Pages

Sunday, January 29, 2006

Bitch

Time is a bitch. It seems like only yesterday I was moving into Bruce for the first time and had no idea about what was coming. It's hard to believe that since that day I've been through two girlfriends, two hall of the year awards, numerous friends who have come and gone, two other places of residence, I've seen more and done more than I ever thought I would and I'm only 23. Sometimes you stop and think about how much you have changed in the last few years. I would have to say that I have definitely changed since I was 18. I mean, having your heart broken and having your parents divorce will no doubt change a person. Am I better off though, that's the real question. I suppose in some ways I am. I'm wiser with who I give my heart to and more determined to get the hell out of this town. But maybe I am not as good off as I think. I used to be a lot more out going and friendly back then but now I'm more of a shut in. In large groups I don't speak up like I use to and I find it kinda hard to meet new people now days. Of course that may be because everyone around here is 4-5 years younger than I am. Aren't girls suppose to date older guys?
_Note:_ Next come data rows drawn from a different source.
Relaxed surfaces of AlLiPd2 (Fm-3m)

Miller indices refer to the conventional cell with roughly a = 6.0 Å. A slab's termination, or an adsorbate's site, needn't be the most stable one. Unless it was free, the lattice is the bulk crystal's, which may come from another functional.

A (110) slab (4 Al, 4 Li and 8 Pd atoms), relaxed in RPBE:
16
Lattice="4.3084 0 0 0 6.0929 0 0 0 20.7425" pbc="T T F"
Li 0 3.046 6.76
Al 0 0 7.2
Pd 2.154 1.458 7.261
Pd 2.154 4.635 7.261
Li 2.154 0 9.326
Pd 0 1.556 9.293
Al 2.154 3.046 9.31
Pd 0 4.537 9.293
Al 0 0 11.432
Pd 2.154 1.491 11.45
Li 0 3.046 11.417
Pd 2.154 4.602 11.45
Pd 0 1.588 13.482
Al 2.154 3.046 13.542
Pd 0 4.505 13.482
Li 2.154 0 13.983

A (110) slab with CO added as an adsorbate (8 Al, 1 C, 8 Li, 1 O and 16 Pd atoms), relaxed in RPBE with the first 16 atoms held:
34
Lattice="4.3084 6.0929 0 -4.3084 6.0929 0 0 0 20.7425" pbc="T T F"
Li 0 3.046 5.51
Li 0 9.139 5.51
Al 0 0 5.95
Pd -2.154 4.635 6.011
Pd 2.154 4.635 6.011
Al 0 6.093 5.95
Pd -2.154 7.551 6.011
Pd 2.154 7.551 6.011
Pd 0 1.556 8.043
Pd 0 4.537 8.043
Pd 0 7.649 8.043
Pd 0 10.63 8.043
Al -2.154 3.046 8.06
Al 2.154 3.046 8.06
Li -2.154 6.093 8.076
Li 2.154 6.093 8.076
Li 0.001 3.072 10.177
Pd -2.14 4.604 10.201
Pd 2.143 4.604 10.202
Al -4.307 6.093 10.213
Al 0.002 6.093 10.151
Pd -2.14 7.582 10.202
Pd 2.143 7.582 10.202
Li 0.002 9.115 10.177
Pd 0.003 1.68 12.217
Pd 0.003 10.508 12.217
Al -2.151 3.048 12.289
Al -2.151 9.139 12.289
Pd 0.004 4.647 12.367
Pd 0.004 7.541 12.367
Li -2.275 6.094 12.719
Li 2.281 6.093 12.719
C 0.005 6.093 13.89
O 0.002 6.093 15.069

A (110) slab with CO added as an adsorbate (8 Al, 1 C, 8 Li, 1 O and 16 Pd atoms), relaxed in RPBE with the first 16 atoms held:
34
Lattice="4.3084 6.0929 0 -4.3084 6.0929 0 0 0 20.7425" pbc="T T F"
Li 0 3.046 5.51
Li 0 9.139 5.51
Al 0 0 5.95
Pd -2.154 4.635 6.011
Pd 2.154 4.635 6.011
Al 0 6.093 5.95
Pd -2.154 7.551 6.011
Pd 2.154 7.551 6.011
Pd 0 1.556 8.043
Pd 0 4.537 8.043
Pd 0 7.649 8.043
Pd 0 10.63 8.043
Al -2.154 3.046 8.06
Al 2.154 3.046 8.06
Li -2.154 6.093 8.076
Li 2.154 6.093 8.076
Li -0.001 3.062 10.19
Pd -2.121 4.604 10.217
Pd 2.118 4.604 10.218
Al -0.001 6.1 10.182
Pd -2.153 7.578 10.192
Pd 2.151 7.577 10.192
Li -0.001 9.141 10.167
Al -0.001 12.176 10.178
Pd -0.001 1.595 12.215
Pd -0.001 10.585 12.223
Pd -0.002 7.68 12.252
Al -2.14 9.124 12.272
Al 2.137 9.124 12.272
Pd -0.003 4.557 12.435
Li -2.19 6.096 12.705
Li 2.187 6.095 12.706
C -0.004 5.21 14.262
O -0.004 5.408 15.407
Relaxed structures: Fm-3m Ir(111) on Pnnm InS(010)

6 cells of Ir(111) on 2 of InS(010), with [1-21] along [100]; the film is strained by −2.7% and −4.4% in the plane and +1.9% along its normal. The learned potential PET-MAD placed the film on the substrate, for up to three pairs of terminations. DFT then relaxed up to 6 Å on each side of the interface, with the rest of the substrate held and the rest of the film rigid, and the same atoms of each slab alone.

The interface (In20Ir36S20), relaxed in r2SCAN+rVV10:
76
Lattice="0 4.4877 0 -7.9088 0 0 0 0 51.84" pbc="T T F"
S -5.947 1.84 6.62
S -1.993 1.84 6.62
In -3.974 0.785 7.604
In -0.019 0.785 7.604
In -7.908 3.924 10.031
In -3.953 3.924 10.031
S -5.932 2.329 10.367
S -1.977 2.329 10.367
S -3.954 0.085 12.463
S 0 0.085 12.463
In -5.932 1.684 12.824
In -1.977 1.684 12.824
In -5.932 2.804 15.374
In -1.977 2.804 15.374
S -3.954 4.403 15.735
S 0 4.403 15.735
S -5.932 2.159 17.813
S -1.977 2.159 17.813
In -3.954 0.56 18.174
In 0 0.56 18.174
In -3.954 3.928 20.724
In 0 3.928 20.724
S -5.932 2.328 21.085
S -1.977 2.328 21.085
S -3.954 0.085 23.163
S 0 0.085 23.163
In -5.932 1.684 23.524
In -1.977 1.684 23.524
In -5.932 2.804 26.074
In -1.977 2.804 26.074
S -3.954 4.403 26.435
S 0 4.403 26.435
S -5.932 2.151 28.49
S -1.977 2.207 28.547
In -3.923 0.566 28.866
In -0.032 0.565 28.867
S -5.931 2.419 31.533
In -7.696 4.311 31.555
In -4.165 4.311 31.555
S -1.976 1.939 32.191
Ir -3.327 2.794 33.848
Ir -0.625 2.794 33.848
Ir -5.93 2.744 33.851
Ir -7.242 0.534 34.117
Ir -4.619 0.534 34.117
Ir -1.976 0.561 34.121
Ir -7.251 3.476 36.234
Ir -4.61 3.476 36.234
Ir -1.976 3.483 36.249
Ir -5.93 1.238 36.308
Ir -3.3 1.254 36.326
Ir -0.651 1.254 36.326
Ir -5.93 4.233 38.536
Ir -3.294 4.23 38.508
Ir -0.658 4.23 38.508
Ir -7.251 1.99 38.55
Ir -4.609 1.99 38.55
Ir -1.976 1.987 38.577
Ir -7.249 0.488 40.786
Ir -4.613 0.488 40.786
Ir -1.976 0.488 40.786
Ir -5.931 2.732 40.786
Ir -3.295 2.732 40.786
Ir -0.658 2.732 40.786
Ir -5.927 1.228 43.024
Ir -3.291 1.228 43.024
Ir -0.655 1.228 43.024
Ir -7.246 3.472 43.024
Ir -4.609 3.472 43.024
Ir -1.973 3.472 43.024
Ir -7.245 1.967 45.24
Ir -4.609 1.967 45.24
Ir -1.973 1.967 45.24
Ir -5.927 4.211 45.24
Ir -3.291 4.211 45.24
Ir -0.654 4.211 45.24

The strained slab of Fm-3m Ir(111) alone (Ir36), relaxed in r2SCAN+rVV10:
36
Lattice="0 4.4877 0 -7.9088 0 0 0 0 25.6" pbc="T T F"
Ir -7.25 0.535 7.218
Ir -4.614 0.535 7.218
Ir -1.977 0.535 7.218
Ir -5.932 2.779 7.218
Ir -3.295 2.779 7.218
Ir -0.659 2.779 7.218
Ir -5.932 1.287 9.434
Ir -3.296 1.287 9.434
Ir -0.66 1.287 9.434
Ir -7.25 3.531 9.434
Ir -4.614 3.531 9.434
Ir -1.978 3.531 9.434
Ir -7.25 2.027 11.684
Ir -4.614 2.027 11.684
Ir -1.978 2.027 11.684
Ir -5.932 4.271 11.684
Ir -3.296 4.271 11.684
Ir -0.66 4.271 11.684
Ir -7.252 0.517 13.931
Ir -4.616 0.517 13.931
Ir -1.979 0.517 13.931
Ir -5.934 2.76 13.931
Ir -3.298 2.76 13.931
Ir -0.661 2.76 13.931
Ir -5.93 1.257 16.169
Ir -3.294 1.257 16.169
Ir -0.658 1.257 16.169
Ir -7.249 3.501 16.169
Ir -4.612 3.501 16.169
Ir -1.976 3.501 16.169
Ir -7.248 1.996 18.385
Ir -4.612 1.996 18.385
Ir -1.976 1.996 18.385
Ir -5.93 4.24 18.385
Ir -3.294 4.24 18.385
Ir -0.657 4.24 18.385

Relaxed crystal structures

Tl2SnF6 (Fm-3m), relaxed in r2SCAN+U:
{"group": "Fm-3m", "cell": {"a": 8.68}, "sites": [["Tl", "8c", 0.25, 0.25, 0.25], ["Sn", "4a", 0, 0, 0], ["F", "24e", 0.2274, 0, 0]]}

NaTl2MoF6 (Fm-3m), relaxed in r2SCANh:
{"group": "Fm-3m", "cell": {"a": 8.594}, "sites": [["Na", "4a", 0, 0, 0], ["Tl", "8c", 0.25, 0.25, 0.25], ["Mo", "4b", 0.5, 0.5, 0.5], ["F", "24e", 0.2614, 0, 0]]}

TlNbF6 (R-3), no spin, relaxed in r2SCAN+U:
{"group": "R-3", "cell": {"a": 5.554, "c": 17.309}, "sites": [["Nb", "3a", 0, 0, 0], ["Tl", "3b", 0, 0, 0.5], ["F", "18f", 0.2961, 0.2576, 0.0642]]}

Tl2GeMoF6 (Fm-3m), relaxed in r2SCAN+U:
{"group": "Fm-3m", "cell": {"a": 9.123}, "sites": [["Ge", "4a", 0, 0, 0], ["Tl", "8c", 0.25, 0.25, 0.25], ["Mo", "4b", 0.5, 0.5, 0.5], ["F", "24e", 0.1982, 0, 0]]}

Relaxed surfaces of InTi3N2 (P63/mmc)

Miller indices refer to the conventional cell with roughly a = 3.1 Å, c = 18.8 Å. A slab's termination, or an adsorbate's site, needn't be the most stable one. Unless it was free, the lattice is the bulk crystal's, which may come from another functional.

A (0001) slab with In beyond the crystal's formula (In3N4Ti6), relaxed in r2SCAN:
13
Lattice="3.0545 0 0 -1.5272 2.6453 0 0 0 33.5239" pbc="T T F"
In 0 0 7.292
Ti 1.527 0.882 9.734
N 0 1.764 10.815
Ti 0 0 12.05
N 1.527 0.882 13.288
Ti 0 1.764 14.359
In 0 0 16.762
Ti 0 1.764 19.165
N 1.527 0.882 20.236
Ti 0 0 21.474
N 0 1.764 22.709
Ti 1.527 0.882 23.79
In 0 0 26.232

Relaxed structures: RbNiF3

In RbNiF3, one Ni atom in 6 was replaced by Li or Fe. All runs used one cell of 30 atoms, in which the atoms and the lattice relaxed.

RbNiF3 (Pm-3m), spin-polarized, relaxed in r2SCAN:
{"group": "Pm-3m", "cell": {"a": 4.061}, "sites": [["F", "3c", 0, 0.5, 0.5], ["Ni", "1b", 0.5, 0.5, 0.5], ["Rb", "1a", 0, 0, 0]]}

RbNiF3 (Pm-3m), spin-polarized, relaxed in r2SCAN+rVV10:
{"group": "Pm-3m", "cell": {"a": 4.039}, "sites": [["F", "3c", 0, 0.5, 0.5], ["Ni", "1b", 0.5, 0.5, 0.5], ["Rb", "1a", 0, 0, 0]]}

RbNiF3 (Pm-3m), spin-polarized, relaxed in HSE06:
{"group": "Pm-3m", "cell": {"a": 4.093}, "sites": [["F", "3c", 0, 0.5, 0.5], ["Ni", "1b", 0.5, 0.5, 0.5], ["Rb", "1a", 0, 0, 0]]}

Li substituting for Ni in RbNiF3 (Pm-3m), 1 in 6, spin-polarized, relaxed in r2SCAN (doubtful: the run may have ended in a false, metastable or unconverged electronic or spin state):
{"group": "I4/mmm", "cell": {"a": 5.737, "c": 24.381}, "sites": [["F", "4e", 0, 0, 0.0869], ["F", "4e", 0, 0, 0.2493], ["F", "4e", 0, 0, 0.4157], ["F", "8h", 0.2357, 0.2357, 0.5], ["F", "16m", 0.2492, 0.2492, 0.3325], ["Li", "2a", 0, 0, 0], ["Ni", "2b", 0, 0, 0.5], ["Ni", "4e", 0, 0, 0.1663], ["Ni", "4e", 0, 0, 0.3329], ["Rb", "4d", 0, 0.5, 0.25], ["Rb", "8g", 0, 0.5, 0.0821]]}

Li substituting for Ni in RbNiF3 (Pm-3m), 1 in 6, spin-polarized, relaxed in PBEsol (doubtful):
{"group": "I4/mmm", "cell": {"a": 5.714, "c": 24.257}, "sites": [["F", "4e", 0, 0, 0.0855], ["F", "4e", 0, 0, 0.2493], ["F", "4e", 0, 0, 0.414], ["F", "8h", 0.2292, 0.2292, 0.5], ["F", "16m", 0.2492, 0.2492, 0.3325], ["Li", "2a", 0, 0, 0], ["Ni", "2b", 0, 0, 0.5], ["Ni", "4e", 0, 0, 0.1662], ["Ni", "4e", 0, 0, 0.3325], ["Rb", "4d", 0, 0.5, 0.25], ["Rb", "8g", 0, 0.5, 0.0831]]}

Li substituting for Ni in RbNiF3 (Pm-3m), 1 in 6, spin-polarized, relaxed in r2SCAN+rVV10 (doubtful: the run may have ended in a false, metastable or unconverged electronic or spin state):
{"group": "I4/mmm", "cell": {"a": 5.704, "c": 24.233}, "sites": [["F", "4e", 0, 0, 0.0864], ["F", "4e", 0, 0, 0.2493], ["F", "4e", 0, 0, 0.4158], ["F", "8h", 0.2369, 0.2369, 0.5], ["F", "16m", 0.2493, 0.2493, 0.3325], ["Li", "2a", 0, 0, 0], ["Ni", "2b", 0, 0, 0.5], ["Ni", "4e", 0, 0, 0.1661], ["Ni", "4e", 0, 0, 0.333], ["Rb", "4d", 0, 0.5, 0.25], ["Rb", "8g", 0, 0.5, 0.0819]]}

Fe substituting for Ni in RbNiF3 (Pm-3m), 1 in 6, spin-polarized, relaxed in r2SCAN (doubtful: the run may have ended in a false, metastable or unconverged electronic or spin state):
{"group": "I4/mmm", "cell": {"a": 5.756, "c": 24.511}, "sites": [["F", "4e", 0, 0, 0.0858], ["F", "4e", 0, 0, 0.2503], ["F", "4e", 0, 0, 0.4163], ["F", "8h", 0.248, 0.248, 0.5], ["F", "16m", 0.2496, 0.2496, 0.3328], ["Fe", "2a", 0, 0, 0], ["Ni", "2b", 0, 0, 0.5], ["Ni", "4e", 0, 0, 0.1676], ["Ni", "4e", 0, 0, 0.3331], ["Rb", "4d", 0, 0.5, 0.25], ["Rb", "8g", 0, 0.5, 0.0846]]}

Fe substituting for Ni in RbNiF3 (Pm-3m), 1 in 6, spin-polarized, relaxed in PBEsol:
{"group": "I4/mmm", "cell": {"a": 5.73, "c": 24.368}, "sites": [["F", "4e", 0, 0, 0.0839], ["F", "4e", 0, 0, 0.2504], ["F", "4e", 0, 0, 0.4169], ["F", "8h", 0.2476, 0.2476, 0], ["F", "16m", 0.2499, 0.2499, 0.3332], ["Fe", "2a", 0, 0, 0], ["Ni", "2b", 0, 0, 0.5], ["Ni", "4e", 0, 0, 0.1676], ["Ni", "4e", 0, 0, 0.3331], ["Rb", "4d", 0, 0.5, 0.25], ["Rb", "8g", 0, 0.5, 0.0855]]}

Fe substituting for Ni in RbNiF3 (Pm-3m), 1 in 6, spin-polarized, relaxed in r2SCAN+rVV10 (doubtful: the run may have ended in a false, metastable or unconverged electronic or spin state):
{"group": "I4/mmm", "cell": {"a": 5.727, "c": 24.387}, "sites": [["F", "4e", 0, 0, 0.0858], ["F", "4e", 0, 0, 0.2503], ["F", "4e", 0, 0, 0.4163], ["F", "8h", 0.2479, 0.2479, 0.5], ["F", "16m", 0.2496, 0.2496, 0.3328], ["Fe", "2a", 0, 0, 0], ["Ni", "2b", 0, 0, 0.5], ["Ni", "4e", 0, 0, 0.1677], ["Ni", "4e", 0, 0, 0.3331], ["Rb", "4d", 0, 0.5, 0.25], ["Rb", "8g", 0, 0.5, 0.0845]]}
Relaxed structures from a DFT study of the aqueous cleavage of the Si-N bond of Si(OH)3-NHCH3 (a cluster model of SiCN) by H3PO4; 3 further explicit waters

They can include metastable forms and fragments. Learned potentials proposed many of the starting structures.

The reactants' complex (1 C, 16 H, 1 N, 10 O, 1 P and 1 Si atoms, singlet), relaxed in B3LYP-D4 in a continuum of water:
30
pbc="F F F"
C -3.301 -0.168 0.624
N -1.967 0.233 1.164
Si -0.846 -1.122 1.684
O -0.647 -2.029 0.368
O 0.435 -0.4 2.33
O -1.572 -1.964 2.864
O -0.475 1.451 -0.811
P 0.097 0.665 -1.964
O 1.457 1.327 -2.458
O -0.832 0.807 -3.259
O 0.278 -0.816 -1.743
O 1.405 1.742 1.192
O 3.355 0.948 -0.627
O 2.716 -1.665 -0.763
H -3.863 0.734 0.354
H -3.851 -0.736 1.385
H -3.148 -0.791 -0.266
H -1.456 0.777 0.416
H -0.312 -1.591 -0.475
H 0.864 0.414 1.908
H -2.2 -2.67 2.645
H -2.101 0.894 1.94
H 2.212 1.258 -1.8
H -1.125 1.716 -3.446
H 2.22 1.524 0.688
H 0.721 1.813 0.484
H 4.283 1.175 -0.793
H 3.298 -0.045 -0.613
H 2.524 -2.059 0.102
H 1.833 -1.423 -1.132

The products' complex (1 C, 16 H, 1 N, 10 O, 1 P and 1 Si atoms, singlet), relaxed in B3LYP-D4 in a continuum of water:
30
pbc="F F F"
C 1.162 -2.631 1.285
N 2.034 -1.652 0.596
Si -1.904 0.034 -0.275
O -2.667 1.373 -0.777
O -1.504 -0.867 -1.586
O -2.767 -0.816 0.824
O -0.457 2.318 2.035
P 0.397 1.522 1.094
O 0.727 2.455 -0.152
O 1.639 0.873 1.634
O -0.472 0.324 0.453
O -2.819 3.225 1.129
O 1.173 -1.229 -2.09
O 2.197 1.307 -2.003
H 1.441 -2.679 2.345
H 0.122 -2.299 1.192
H 1.283 -3.618 0.821
H 1.788 -1.573 -0.414
H -2.835 2.088 -0.098
H -2.189 -1.219 -2.174
H -3.706 -0.989 0.654
H -1.958 2.957 1.55
H 3.022 -1.924 0.656
H 1.938 -0.689 1.013
H 1.353 -1.815 -2.839
H -3.497 3.06 1.802
H 1.31 2.021 -0.852
H 0.192 -1.165 -2.017
H 1.874 0.376 -2.085
H 3.122 1.232 -1.723

An intermediate (1 C, 16 H, 1 N, 10 O, 1 P and 1 Si atoms, singlet), relaxed in B3LYP-D4 in a continuum of water:
30
pbc="F F F"
C -3.84 1.486 1.254
N -2.73 1.741 0.305
Si -1.09 0.682 0.444
O -2.021 -0.665 0.138
O -0.908 1.257 1.986
O -0.522 1.583 -0.826
O 2.813 0.388 0.466
P 1.727 -0.362 1.335
O 2.215 -1.847 1.488
O 1.568 0.258 2.679
O 0.416 -0.376 0.502
O 0.897 -1.718 -1.973
O 1.938 0.806 -1.967
O 2.876 -3.088 -0.693
H -4.173 0.447 1.149
H -4.681 2.162 1.046
H -3.484 1.65 2.278
H -3.082 1.635 -0.651
H -1.542 -1.504 0.178
H -0.087 0.982 2.448
H 0.354 1.354 -1.199
H 2.55 0.568 -0.491
H 2.506 -2.325 0.636
H 0.516 -1.386 -1.133
H -2.458 2.727 0.373
H 0.158 -2.091 -2.477
H 1.664 -0.083 -2.288
H 2.463 1.219 -2.67
H 2.216 -2.689 -1.311
H 3.743 -2.813 -1.027

An intermediate (1 C, 16 H, 1 N, 10 O, 1 P and 1 Si atoms, singlet), relaxed in B3LYP-D4 in a continuum of water:
30
pbc="F F F"
C -2.139 1.237 -1.826
N -0.834 0.551 -2.001
Si -0.352 -0.828 -0.754
O 1.025 -1.058 -1.635
O 0.149 -2.207 0.45
O -1.765 -1.614 -1.07
O 1.978 0.619 1.318
P 0.538 0.967 1.584
O -0.385 0.279 0.478
O -0.028 0.641 2.936
O 0.291 2.523 1.317
O -1.08 -1.862 2.728
O 2.648 -1.943 1.117
O 0.87 2.911 -1.291
H -2.192 1.651 -0.812
H -2.234 2.05 -2.558
H -2.954 0.518 -1.968
H -0.097 1.272 -1.945
H 1.651 -1.747 -1.373
H 1.129 -2.214 0.72
H -1.896 -2.475 -0.647
H 2.515 -0.966 1.277
H 2.868 -2.326 1.98
H -0.726 -0.955 2.931
H -0.757 -2.434 3.441
H -0.357 -2.168 1.33
H 1.826 2.888 -1.459
H -0.781 0.177 -2.954
H 0.524 2.777 0.383
H 0.564 3.736 -1.7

It makes it all the more odd to see people hook up in a matter of days of knowing each other and then me having to go home alone. Everyone keeps saying, "just wait she'll come." Well that's great but none of that helps me now. I'm still sitting here by my self. I still go to bed alone night after night with the only person to keep me company being my Winnie the Pooh. *sigh* Bad enough Son is gone, but now everyone seems to be hooking up lately. What a shitty mood I'm in. Time is a bitch.